Do you remember that old Alan Alda movie called The Four Seasons? Carol Burnette, Rita Moreno, Sandy Dennis, and Jack Weston were in it with Alda. It's about three couples who take vacations together in different seasons.
Sandy Dennis plays a woman who gets dumped by her husband. In the film she's a photographer — "a fidgety photographer" according to a NYTimes review I looked up to make sure Alda's was the movie I was thinking of — who seems obsessed with taking close-up pictures of vegetables. I remember that I thought that was a strange obsession to have. Sandy Dennis was an actress who always looked like she was about to burst into tears or throw up, anyway (but I liked her).
Well, sometimes I think I've turned into her. I hope I'm not that fidgety. Her vegetable obsession was supposed to be some kind of mid-life crisis, I think. Well, I'm well past mid-life. So what's my excuse?
I guess actually growing vegetables has something to do with it. Right now, it's radishes, as you can see. They are very easy to grow, and you can plant them early in the season. These took about four weeks to develop into something edible. They will be finished in time for us to plant more, or something else, on the same plot by the end of May.
As you know, in France people mostly eat radishes with butter and salt: butter spread on French bread and radishes dipped into a pile of salt on your plate. Radishes are a food you eat with your hands. Don't dry them off after you wash them; the moisture makes the salt stick to them. They are very good eaten this way.

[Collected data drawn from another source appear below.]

First-principles data

Task: estimate the DFT (PBE) result for Co2Fe3 in R-3m.
Answer: formation enthalpy 0.1 eV atom⁻¹

Q: What does PET-OMat-S (machine-learned potential) give for PbZnCu2S4 in Pmn2_1?
A: The formation enthalpy is -0.4 eV atom⁻¹.

Q: What does DFT (r2SCAN) give for ZrHfBiLiO6 in I-4 (remark: doubtful: it includes the strain energy of another functional's geometry)?
A: The formation enthalpy is -2.8 eV atom⁻¹.

Q: What does DFT (PBEsol) give for PtCoAsI in P3m1?
A: The formation enthalpy is 0.0 eV atom⁻¹.

Q: What does DFT (r2SCAN) give for Ta2Sc3N3O4 in I-4m2?
A: The formation enthalpy is -2.2 eV atom⁻¹.

Task: estimate the PET-OMat-S (machine-learned potential) result for Sc2NAs in P3m1.
Answer: formation enthalpy -1.1 eV atom⁻¹

Q: What does DFT (r2SCAN) give for TiO2 in P6_222?
A: The formation enthalpy is -3.2 eV atom⁻¹.
Measurements on TiO2 (phase not stated) find a formation enthalpy of -944.7 kJ/mol (298 K).

Q: What does DFT-LDA give for delta-MoC?
A: The formation enthalpy is 0.1 eV atom⁻¹.
Measurements on MoC (simple hexagonal, P-6m2) find a formation enthalpy of -8.4 kJ/mol (298 K).

Task: estimate the DFT (r2SCAN) result for WCePb2S6 in P4/mmm (remark: doubtful: it includes the strain energy of another functional's geometry).
Answer: formation enthalpy -0.6 eV atom⁻¹

Q: What does DFT-LDA give for beta-Li3AsO4 (remark: doubtful: it includes the strain energy of another functional's geometry)?
A: The formation enthalpy is -2.1 eV atom⁻¹.
When it is measured, the formation enthalpy is -1702 kJ/mol (298 K, Barin's thermochemical tables).

Q: What does PBE+D3(BJ) give for CdI2-type MgCl2?
A: The formation enthalpy is -2.0 eV atom⁻¹.
In the lab, MgCl2 (R-3m) shows a formation enthalpy of -641.83 kJ/mol (298 K).

Q: What does SevenNet-0 (machine-learned potential) give for InScSi2O7 in C2/m?
A: The formation enthalpy is -2.7 eV atom⁻¹.

Q: What does DFT (PBE) give for BaCu3Ga4 in P4/mmm?
A: The formation enthalpy is -0.2 eV atom⁻¹.

Q: What does DFT (r2SCAN) give for Pb2Rh3Te2 in R-3m?
A: The formation enthalpy is -0.2 eV atom⁻¹.

Task: estimate the DFT (PBE) result for TiSnTa2O8 in I-42m.
Answer: formation enthalpy -2.4 eV atom⁻¹

Q: What does DFT (PBEsol) give for an atomically thin sheet of Sc3BiSe3Te3?
A: The formation enthalpy is -1.1 eV atom⁻¹.

Q: What does DFT-LDA give for NbPb2ScO6 in Pmm2 (remark: doubtful: it includes the strain energy of another functional's geometry)?
A: The formation enthalpy is -2.6 eV atom⁻¹.

Task: estimate the rev-vdW-DF2 result for CuMgSe2 in P4mm.
Answer: formation enthalpy -0.3 eV atom⁻¹

Task: estimate the DFT (r2SCAN) result for YNbO4 in Cmmm.
Answer: formation enthalpy -3.3 eV atom⁻¹

Q: What does PET-OMat-S (machine-learned potential) give for Ce4AuCdCu2 in Pmmm?
A: The formation enthalpy is -0.2 eV atom⁻¹.

Task: estimate the DFT (PBEsol) result for Hf2TiNbO8 in P1.
Answer: formation enthalpy -3.3 eV atom⁻¹

Task: estimate the DFT (r2SCAN) result for Al2LuLaO6 in I-42m.
Answer: formation enthalpy -3.6 eV atom⁻¹

Q: What does PET-MAD-S 1.6 (machine-learned potential) give for Pd4InAu3 in P-3m1?
A: The formation enthalpy is 0.1 eV atom⁻¹.

Q: What does PBE+U give for V2CoMgO7 in C2?
A: The formation enthalpy is -2.3 eV atom⁻¹.

Task: estimate the PBE+D3 result for La5N4As in C2/m.
Answer: formation enthalpy -1.3 eV atom⁻¹

Task: estimate the MS2 result for In3As2Sb in P3m1 (remark: doubtful: it includes the strain energy of another functional's geometry).
Answer: formation enthalpy -0.2 eV atom⁻¹

Task: estimate the DFT (r2SCAN) result for NiIrFe2 in P4/mmm (remark: doubtful: it includes the strain energy of another functional's geometry).
Answer: formation enthalpy -0.1 eV atom⁻¹

Q: What does SevenNet-l3i5 (machine-learned potential) give for Ag2CuSn in Pmm2?
A: The formation enthalpy is 0.0 eV atom⁻¹.

Q: What does PBE+D3(BJ) give for Sn2Nb2S3Se5 in P3m1?
A: The formation enthalpy is -0.5 eV atom⁻¹.

Task: estimate the rev-vdW-DF2 result for InB2N3 in Amm2.
Answer: formation enthalpy -0.4 eV atom⁻¹

Task: estimate the DFT (PBE) result for SnHfTe4 in P-4m2 (remark: doubtful: it includes the strain energy of another functional's geometry).
Answer: formation enthalpy -0.2 eV atom⁻¹

Task: estimate the SCAN result for Ge2ScSb3Se8 in C222 (remark: doubtful: it includes the strain energy of another functional's geometry).
Answer: formation enthalpy -0.4 eV atom⁻¹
With HSE06, we obtain for PtGeS [No. 29] a calculated E$_{g}$ of 1.36 eV.

With r2SCAN+D3(BJ), we obtain for Hf$_{2}$TiS$_{4}$Se$_{2}$ [No. 8] (biaxial ε$_{∥}$ = +0.5%, (001) plane) a calculated E$_{g}$ of 0.54 eV.

Calculations on Fe$_{4}$Ni$_{5}$ [No. 87] with GGA-PBEsol yield a magnetic moment per atom of 1.49 Bohr magnetons per atom.

Calculations on SrCa4Mg [P4/mmm] with HSE06 yield a lowest Γ-point phonon frequency excluding acoustic modes (imaginary reported as negative) of 59.19 cm-1.

Calculations on LaAlS$_{3}$ [No. 167] with MN15 (remark: doubtful: the cells may differ in a second way, such as a distortion that only some of them made, so their differences needn't come from the stated change) yield a calculated E$_{g}$ of 4.15 eV.

With GGA-PBEsol, we obtain for Mn2Fe5Pt [Imm2] (remark: not the ground state) a cell volume per atom of 10.7 Å³ per atom.

Calculations on LaInS$_{2}$ [No. 166] (P = 1.5 GPa) with AM05 yield a hole effective mass (harmonic mean over directions) of 0.361 m0.

Calculations on MoAgCl$_{6}$ [No. 148] (-1% uniaxial deformation along [1-100]) with HISS yield a magnetic moment per atom of 0.12 Bohr magnetons per atom.

Calculations on Mg$_{2}$CdHgTe$_{4}$ [No. 82] (+3% equibiaxial strain in (001), other strain components zero) with PET-OMat-S (machine-learned potential) yield a total energy per atom referenced to zero strain of 13.58 meV per atom and a ⟨σ$_{∥}$⟩ (tension positive) of 1.903 GPa.

Calculations on Mn$_{2}$GeBr$_{6}$ [No. 162] (ordered P-31m structure with 67% unlike-atom pairs) with r2SCAN+rVV10 yield a maximum local spin moment of 4.509 Bohr magnetons.

With HSE06, we obtain for gamma-cesium lead iodide [No. 62] (biaxial ε$_{∥}$ = -0.75%, (001) plane) a calculated E$_{g}$ of 3.27 eV.

Calculations on TaNbCo$_{3}$Ni$_{3}$ [No. 38] with r²SCAN yield an aggregate compressional wave velocity V$_{P}$ of 5.566 km s⁻¹, a transverse acoustic velocity v$_{T}$ in polycrystalline form of 2.990 km s⁻¹ and a θ$_{D}$ from the mean sound velocity of 434.4 K.

Calculations on Sr$_{2}$LuNbO$_{6}$ [No. 12] with SCAN+rVV10 yield a calculated E$_{g}$ of 3.68 eV.

With SevenNet-l3i5 (machine-learned potential), we obtain for BaSr$_{3}$Pb$_{4}$Bi$_{4}$S$_{2}$ [No. 38] (remark: without LO-TO splitting) an ω$_{max}$(Γ) of 241 cm-1.

With HSE06@PBE, we obtain for sodium antimony disulfide [No. 12] (+3% equibiaxial strain in (001), other strain components zero) a calculated E$_{g}$ of 0.92 eV. Experiment gives NaSbS2 (C2/c) an optical gap of 1.73 eV (at room temperature, by diffuse reflectance, on a powder).

Calculations on Nb$_{3}$W$_{2}$Mo$_{3}$ [No. 71] (biaxial ε$_{∥}$ = +2%, (001) plane) with GGA-PBEsol yield a cell volume per atom of 16.5 Å³ per atom.

With r²SCAN, we obtain for Hg$_{3}$CdS$_{4}$ [No. 215] a cell volume per atom of 26.0 Å³ per atom.

With GGA-PBEsol, we obtain for Al$_{4}$As$_{3}$Sb [No. 24] a cell volume per atom of 24.4 Å³ per atom.

With r²SCAN, we obtain for rhombohedral YMn3Al3GaO12 [R-3, No. 148] (120-degree spin ordering) a maximum local spin moment of 3.277 Bohr magnetons and an energy relative to the ferromagnetically initialized state of -14.79 meV per Mn atom.

Calculations on lead sulfide [No. 186] (biaxial ε$_{∥}$ = -1%, (0001) plane) with r2SCAN0 yield a calculated E$_{g}$ of 1.74 eV. When unstrained PbS (Fm-3m) is measured, the band gap is 0.41 eV (powder, diffuse reflectance).

With HSE06, we obtain for a 2D sheet of WMoS$_{3}$Se (+1% in-plane uniaxial strain perpendicular to the shortest lattice vector) a calculated E$_{g}$ of 2.10 eV.

With GGA-PBEsol, we obtain for TiPt2Al4 [R-3m] (+0.75% biaxial strain in the (11-20) plane) a DOS near E$_{F}$ (about ±0.2 eV) of 0.573 states/eV per atom, a degree of spin polarisation around E$_{F}$ of 54.31 %, a maximum local spin moment of 0.491 Bohr magnetons, a total energy per atom referenced to zero strain of 1.321 meV per atom and a ⟨σ$_{∥}$⟩ (tension positive) of 1.925 GPa.

With HSE06, we obtain for InGaS$_{3}$ [No. 169] (P = 1.5 GPa) a relative volume change of -4.382 %.

With r2SCAN+rVV10, we obtain for Pb$_{5}$SnS$_{5}$Te [No. 156] (-1.5% equibiaxial strain in (0001), other strain components zero) a DOS near E$_{F}$ (about ±0.4 eV) of 0.055 states/eV per atom, a total energy per atom referenced to zero strain of 3.965 meV per atom and a ⟨σ$_{∥}$⟩ (tension positive) of -1.425 GPa.

Calculations on WMoO$_{6}$ [No. 160] with HSE06 yield a calculated E$_{g}$ of 3.34 eV.

Calculations on MnFePtNi [No. 47] (P = 4.5 GPa) with BLYP yield a DOS near E$_{F}$ (about ±0.4 eV) of 0.867 states/eV per atom and a maximum local spin moment of 3.143 Bohr magnetons.

Calculations on Ni$_{2}$Mo$_{3}$O$_{8}$ [No. 186] (+1% uniaxial deformation along [0001]) with r²SCAN (remark: doubtful: a label or description may not fit the structure that was computed) yield a unit-cell parameter a of 5.742 Å, a cell length c of 10.22 Å, a density ρ of 6.070 g/cm3, a mean nearest-neighbour (NN) spacing of 1.956 Å, a shortest Mo–X distance (X in the first shell) of 1.999 Å and a longest Mo–neighbour distance in the first coordination sphere of 2.067 Å. When unstrained Ni2Mo3O8 (P63mc) is measured, a = 5.747, c = 9.863 Å (15 K, neutron powder diffraction).

Calculations on Y$_{2}$Zr$_{2}$S$_{7}$ [No. 227] with MS0 yield a ΔH$_{f}$ of -1.81 eV/atom.

Calculations on Pd5Ni4 [Immm] (-1% uniaxial strain along [100]) with r²SCAN yield a longest Pd–neighbour distance in the first coordination sphere of 2.778 Å and a mean transverse normal strain of 0.350 %.

With HISS, we obtain for SrCd2Au2Al2 [R-3m] a lowest Γ-point phonon frequency excluding acoustic modes (imaginary reported as negative) of 47.23 cm-1.

With HSE06, we obtain for TaAg$_{3}$ [No. 225] an elastic stiffness coefficient c$_{13}$ of 142.4 GPa, an elastic stiffness coefficient c$_{33}$ of 151.4 GPa, an elastic stiffness coefficient c$_{44}$ of 99.79 GPa and a Poisson's ratio (Hill) of 0.385.

Calculations on Pb$_{5}$TeSe$_{4}$ [No. 12] (P = 3 GPa) with r²SCAN yield a calculated E$_{g}$ of 0.60 eV.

Once when my mother came over here, we stayed with some old friends of mine in Normandy. For the first dinner, J. brought out a big dish of radishes with the butter, bread, and salt to accompany them. We all ate some. The next day, the same radishes (or the rest of them) came to the table again at lunchtime. And the third day, ditto.

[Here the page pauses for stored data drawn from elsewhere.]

Formula, Space group, System, experiment, Theory, Remark, Result
NbPbCaNaO6, "F-43m, #216", in the unit cell of NaSrPbNbO6, -, DFT (r2SCAN), doubtful, hole effective mass mh* harmonically averaged over directions 1.496 m0
SrHSeBr, "P63mc, #186", -, -, N12, -, hole effective mass mh* harmonically averaged over directions 1.424 m0; G_Hill 2.82 GPa; E_VRH 8.03 GPa; stiffness matrix element C11 20.80 GPa; stiffness matrix element C12 20.19 GPa
C32H22Br2O2, P-1, -, -, SCAN, doubtful, hole effective mass mh* harmonically averaged over directions 1.453 m0
cubic PbCsBr3, -, -, "PbCsBr3 (Pnma): hole mass 0.24 m_e (single crystal, angle-resolved photoelectron spectroscopy)", GLLB-SC, -, hole effective mass mh* harmonically averaged over directions 0.199 m0
CrLiKO4, "I-4, #82", (001) in-plane biaxial strain of -1%, -, MGGAC, doubtful, hole effective mass mh* harmonically averaged over directions 5.732 m0
SnMg3SrN4, "Cm, #8", -, -, MS-PBEl, doubtful, hole effective mass mh* harmonically averaged over directions 1.176 m0
Al2ZnO4 spinel, "Fd-3m, #227", (111) in-plane biaxial strain of +2.4%, -, GLLB-SC, -, hole effective mass mh* harmonically averaged over directions 0.989 m0
BiScPb2O6, "Fm-3m, #225", -, -, LAK, doubtful, hole effective mass mh* harmonically averaged over directions 1.642 m0
Zn5CdS6, "R3, #146", +4.5% uniaxial deformation along [11-20], -, mBJ, -, hole effective mass mh* harmonically averaged over directions 0.687 m0
MgAg2SiO4, "I-4, #82", -, -, WC, doubtful, hole effective mass mh* harmonically averaged over directions 2.272 m0
YbRbSe2, "P63/mmc, #194", -, -, DFT (r2SCAN), 4f levels left out, hole effective mass mh* harmonically averaged over directions 0.530 m0
CO, "Pnma, #62", -, -, DFT (LDA), -, hole effective mass mh* harmonically averaged over directions 5.366 m0
Sr3Al3Si2VO14, "P321, #150", -, -, DFT (r2SCAN), doubtful, hole effective mass mh* harmonically averaged over directions 2.675 m0
NaLiNb2Se4, P-3m1, -, -, DFT-PBEsol, -, hole effective mass mh* harmonically averaged over directions 0.703 m0; G_Hill 46.56 GPa; E_VRH 114.5 GPa; stiffness matrix element C11 149.6 GPa; stiffness matrix element C12 41.05 GPa
Ag2SiS3, P21/c, +3% uniaxial strain along [010], -, DFT-PBEsol, -, hole effective mass mh* harmonically averaged over directions 2.029 m0; strain energy per atom 2.369 meV per atom; uniaxial tensile stress (negative in compression) 1.228 GPa
rhombohedral AlBiO3, -, -1.2% uniaxial deformation along [11-20], -, DFT (r2SCAN), doubtful, hole effective mass mh* harmonically averaged over directions 1.830 m0
OsLiCsO4, "I-4, #82", -, -, DFT-PBEsol, doubtful, hole effective mass mh* harmonically averaged over directions 8.264 m0
Li14P2N6O3, "P-3, #147", (0001) in-plane biaxial strain of -1.2%, -, DFT-PBEsol, doubtful, hole effective mass mh* harmonically averaged over directions 2.244 m0
AgAsF4, "Pmn21, #31", in the unit cell of AgSbF4, -, DFT-PBEsol, doubtful, hole effective mass mh* harmonically averaged over directions 3.890 m0
ordered Cs2CaCl2I0.5Br1.5, "Amm2, #38", "uniaxially strained by +1% along [010], zero transverse strain", -, DFT (r2SCAN), doubtful, hole effective mass mh* harmonically averaged over directions 1.859 m0
In2SrO4, "I4/mmm, #139", -, -, PBEsol+D3(BJ), -, hole effective mass mh* harmonically averaged over directions 1.553 m0; G_Hill 54.60 GPa; E_VRH 144.0 GPa; stiffness matrix element C11 226.9 GPa; stiffness matrix element C12 55.43 GPa
ordered Zn0.75Hg0.25S0.75Te0.125Se0.125, "Imm2, #44", -, -, DFT-PBEsol, -, hole effective mass mh* harmonically averaged over directions 0.222 m0
Ca2SeF2, P-3m1, on the lattice of Ca2SF2, -, TASK, doubtful, hole effective mass mh* harmonically averaged over directions 0.920 m0
C7H5Bi, "Pc, #7", -, -, r2SCAN+rVV10, -, hole effective mass mh* harmonically averaged over directions 0.574 m0
ScOI, "Pmmn, #59", -, -, LDA (VWN), -, hole effective mass mh* harmonically averaged over directions 0.897 m0
Ba2GeO4, "Ama2, #40", -, -, DFT (LDA), doubtful, hole effective mass mh* harmonically averaged over directions 2.447 m0
C6H4ClNO2, "P-1, #2", at 3 GPa, -, DFT (LDA), -, hole effective mass mh* harmonically averaged over directions 1.825 m0
MnCsBr3, "P63/mmc, #194", (0001) in-plane biaxial strain of +2%, -, PBEsol+U, not the ground state; doubtful, hole effective mass mh* harmonically averaged over directions 1.011 m0
C8H5ClN4, P-1, at 4.5 GPa, -, PBEsol+D3(BJ), -, hole effective mass mh* harmonically averaged over directions 1.879 m0
Sr2YBiO2Te3, Cm, -1.2% biaxial strain in the (001) plane, -, DFT-PBEsol, -, hole effective mass mh* harmonically averaged over directions 0.516 m0; strain energy per atom 2.204 meV per atom; half-trace of the in-plane stress tensor (compression negative) -1.050 GPa
MoMgN2, "P63/mmc, #194", (0001) in-plane biaxial strain of +1.5%, -, DFT (LDA), -, hole effective mass mh* harmonically averaged over directions 0.390 m0
ordered CuGa0.5Al0.5S2, "I-4, #82", -3% uniaxial deformation along [110], -, DFT (r2SCAN), -, hole effective mass mh* harmonically averaged over directions 0.676 m0; strain energy per atom 5.693 meV per atom; uniaxial tensile stress (negative in compression) -3.230 GPa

My mother thought it was funny that the same appetizer was served three days in a row. But that's what people do, in my experience. Once you've bought radishes, you have to eat them up. They are one of the first fresh new vegetables of the year.
Did you know you can eat the greens too? The most common way is to make them into a pureed soup — a potage or a velouté. The radish tops we are getting now are so beautiful I can't bring myself to toss them into the compost bin. I'm saving the most perfect leaves as we eat the radishes.

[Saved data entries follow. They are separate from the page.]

DFT results

Q: What does r²SCAN+SOC give for AuCa2 [Cmce] (-0.5% uniaxial strain parallel to [100])?
A: The mean density of states in a window of roughly ±0.2 eV centred on EF is 0.770 states/eV per atom.

Task: estimate the rev-vdW-DF2 result for ReWSSe3 [Pmn2_1].
Answer: mean density of states in a window of roughly ±0.4 eV centred on EF 0.374 states/eV per atom

Task: estimate the PBEsol result for SrIrZnGa [R3m] (remark: without LO-TO splitting).
Answer: highest optical phonon frequency at Γ 228 cm^-1

Q: What does r2SCAN give for ZnMg2SSe2 [Cmc2_1]?
A: The lowest Γ-point phonon frequency excluding acoustic modes (imaginary reported as negative) is 63.26 cm^-1, the direction-averaged optical dielectric constant is 4.624 and the n_avg (long-wavelength limit, mean over directions) is 2.150.

Q: What does PBEsol give for Au2SrBa [P4/mmm]?
A: The elastic stiffness c33 is 65.54 GPa, the elastic stiffness c44 is 18.07 GPa, the Drude plasma energy ħω_p averaged over directions is 4.897 eV, the free-carrier plasma energy in the ab plane is 4.857 eV, the Drude plasma energy ħω_p along the c axis is 4.976 eV and the directionally averaged resistivity–mean free path product is 13.42 10⁻¹⁶ Ω m².

Q: What does LDA give for Ge3Se2S [P-1] (remark: doubtful: it includes the strain energy of another functional's geometry)?
A: The ΔE_mix vs. R-3m GeSe and R-3m GeS is 0.737 meV atom⁻¹.

Task: estimate the r2SCAN result for Pt3Cu [Pmmm].
Answer: average volume per atom 14.5 Å^3/atom

Task: estimate the LDA result for MnLa2Ba [R3m] (remark: doubtful: it relaxed to a cell whose proportions differ from the given one's by over 8%).
Answer: theoretical band gap Eg 0.00 eV

Task: estimate the MS2 result for Mg3CdTeS3 [R3m] (+0.5% uniaxial strain along [11-20]).
Answer: theoretical smallest valence-to-conduction band gap at the same k-point 2.007 eV

Task: estimate the PET-OMat-S (machine-learned potential) result for InZrY [P6_3/mmc] (remark: without LO-TO splitting).
Answer: highest optical phonon frequency at Γ 171 cm^-1

Q: What does r²SCAN+rVV10 give for W4HfSe10 [P-3m1]?
A: The mean density of states in a window of roughly ±0.4 eV centred on EF is 0.425 states/eV per atom.

Q: What does vdW-DF give for NiCuV [P-6m2] (lattice parameters set to VPtNi values) (remark: doubtful)?
A: The net magnetic moment μ is 0.00 μB per atom.

Task: estimate the r2SCAN result for MnPd2In [Fm-3m].
Answer: mass density 9.807 g cm⁻³, nearest-neighbor distance averaged over all atoms 2.761 Å, cell length a 6.375 Å and average distance from the Mn site to its 8 nearest neighbors 2.761 Å
In experiments on it, a = 6.373 Å (L2_1).

Task: estimate the r2SCAN result for Sr2AsBr [R-3m] ((0001) plane strained biaxially by +3.6%).
Answer: average volume per atom 34.6 Å^3/atom

Task: estimate the r2SCAN result for MoW2 [P4/mmm].
Answer: mass density 16.23 g cm⁻³, nearest-neighbor distance averaged over all atoms 2.738 Å, cell length a 3.160 Å, unit-cell edge length c 9.499 Å and first-shell ⟨d⟩ at the W site 2.892 Å

Task: estimate the MACE-MPA-0 (machine-learned potential) result for HgNaSbSe4 [I-4] (remark: doubtful: it relaxed to a cell whose proportions differ from the given one's by over 8%).
Answer: bulk modulus K 12 GPa

Task: estimate the LDA result for InZr4MgC2 [P-6m2].
Answer: mean density of states in a window of roughly ±0.2 eV centred on EF 0.617 states/eV per atom

Task: estimate the PET-OMat-S+D3(BJ) (machine-learned potential) result for In2Cd2Zn3S8 [F222] ((001) plane strained biaxially by -1.2%).
Answer: lowest Γ-point phonon frequency excluding acoustic modes (imaginary reported as negative) 39.98 cm^-1

Task: estimate the r2SCAN result for PbHfO3 [P21/m].
Answer: cell length a 5.341 Å, unit-cell parameter b 3.427 Å, unit-cell edge length c 8.306 Å, mass density 9.677 g cm⁻³, nearest-neighbor distance averaged over all atoms 2.142 Å and interaxial angle β in the conventional cell 101.8 deg

Q: What does optPBE-vdW give for Be2SbN3 [Cmc2_1] (10 GPa)?
A: The average volume per atom is 9.4 Å^3/atom.

Task: estimate the PBEsol result for Zr2N [P-3m1] (remark: without LO-TO splitting).
Answer: highest optical phonon frequency at Γ 509 cm^-1

Q: What does PET-OMAD-S (machine-learned potential) give for Hg4BeSe5 [I-4]?
A: The lowest Γ-point phonon frequency excluding acoustic modes (imaginary reported as negative) is 25.69 cm^-1.

Task: estimate the PBEsol result for Tl2PdCl6 [Fm-3m].
Answer: VRH shear modulus G 9.04 GPa, Young's modulus (Voigt–Reuss–Hill average) 23.58 GPa, elastic stiffness c11 29.00 GPa, elastic stiffness c12 15.68 GPa, elastic stiffness c44 11.09 GPa and Poisson's ratio (Hill) 0.305

Task: estimate the PBEsol result for InSc2N3 [P-3m1] (8 GPa).
Answer: theoretical smallest valence-to-conduction band gap at the same k-point 2.047 eV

Often the greens on radishes you find in the markets or supermarkets are wilted and turning brown. They're not appetizing. Once though, I got some really fresh green ones and made radish-top soup. It just just okay, I thought. I guess I should try again.
Meanwhile, on the web yesterday I found a recipe for a salad of radish tops and jambon cru — French prosciutto — specifically, jambon de Bayonne from SW France. So I'll have to go to the Saint-Aignan market tomorrow and get some good ham from Mme Doudouille. I can't go shopping today, because it's May First and everything is closed for the holiday.